● Work order
Copy the listing below line for line, from its opening line to the one with "orthorhombic SrCaGeO4 [Cmcm]", both included; stop there.

● Extracted entries

Calculated properties

orthorhombic SrCaGeO4 [Cmcm] | mBJ (remark: doubtful) | hole effective mass (harmonic mean over directions) 1.657 m₀
trigonal Bi2SiN2O2 [P-3m1], on the lattice of Bi2CN2O2 | SCAN | onset energy of strong light absorption (abs. coeff. 10/μm) 1.619 eV | reflectance at 589 nm 26.87 % | refractive index at a wavelength of 589 nm 2.941 | extinction coefficient κ (λ = 589 nm) 0.746 | refractive index at a wavelength of 193 nm 2.089 | extinction coefficient κ (λ = 193 nm) 1.820
monoclinic CoAg2Sn4 [C2/m] | r2SCAN | average DOS within approximately ±0.2 eV of the Fermi level 0.314 states/eV per atom | modulus of rigidity (Hill average) 39.45 GPa | polycrystalline Young's modulus (Hill) 101.5 GPa | VRH Poisson's ratio 0.287 | aggregate compressional wave velocity VP 3.966 km s⁻¹ | transverse sound velocity vt of the polycrystalline aggregate 2.169 km s⁻¹
tetragonal Sr2IrPt3In4 [P-4m2], on the lattice of Sr2IrPt3Al4 | r2SCAN | c44 26.89 GPa | VRH Poisson's ratio 0.441 | aggregate compressional wave velocity VP 4.336 km s⁻¹ | transverse sound velocity vt of the polycrystalline aggregate 1.408 km s⁻¹ | θD^el 177.6 K
rhombohedral copper(I) hexafluoroantimonate (CuSbF6) [R-3] | LDA+U | highest spin magnetic moment among all atomic sites 0.000 μ_B
tetragonal diiron boride (Fe2B) [I4/mcm], at 4.5 GPa | PBEsol | total magnetic moment per atom 1.04 μB/atom; vs experiment: Fe2B (CuAl2 type, I4/mcm) at ambient pressure: saturation moment per atom = 1.27 μB
GeC [P3m1], at 20 GPa | r2SCAN | calculated band gap Eg 2.17 eV
cubic Ca2UCdO6 [Fm-3m] | r2SCAN (remark: doubtful) | hole effective mass (harmonic mean over directions) 1.113 m₀
hexagonal PtNi7 [P-6m2], -1.2% biaxial strain in the (0001) plane | r2SCAN | unit-cell parameter a 4.957 Å | c lattice constant 4.175 Å | mass per unit volume 11.33 g cm⁻³ | average nearest-neighbor distance 2.456 Å | shortest Pt–X distance (X in the first shell) 2.479 Å | maximum distance from Pt to its first-shell neighbors 2.548 Å
monoclinic ZrPt3Ge2Si2 [Pm] | AM05 (remark: doubtful: it includes the strain energy of another functional's geometry) | ΔEf -0.52 eV atom⁻¹
trigonal Ca6SO2Cl6 [P-31m] | rVV10 | ΔEf -2.64 eV atom⁻¹
orthorhombic Ba3SnO4 [Pmm2] | SevenNet-0 (machine-learned potential) (remark: doubtful: it relaxed to a cell whose proportions differ from the given one's by over 8%; without LO-TO splitting) | highest phonon wavenumber at q = 0 (without LO–TO splitting) 335 cm⁻¹
tetragonal TiMo5Ir2 [P-4m2] | HSE06 (remark: doubtful: it includes the strain energy of another functional's geometry) | ΔEf -0.24 eV atom⁻¹
tetragonal AuCu3 [I4/mmm], +3% uniaxial strain along [001] | PET-OMat-S (machine-learned potential) | cell volume per atom 13.5 Å3/atom; vs experiment: unstrained AuCu3 (Pm-3m): volume = 13.08 Å³/atom (diffraction)
low-temperature monoclinic barium bismuthate [P2_1/c], +2% biaxial strain in the (001) plane | HSE06 | calculated band gap Eg 0.65 eV
Mg5CuIn [P4/mmm] | LDA (remark: doubtful: it includes the strain energy of another functional's geometry) | ΔEf -0.08 eV atom⁻¹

● Your solution
Calculated properties

orthorhombic SrCaGeO4 [Cmcm] | mBJ (remark: doubtful) | hole effective mass (harmonic mean over directions) 1.657 m₀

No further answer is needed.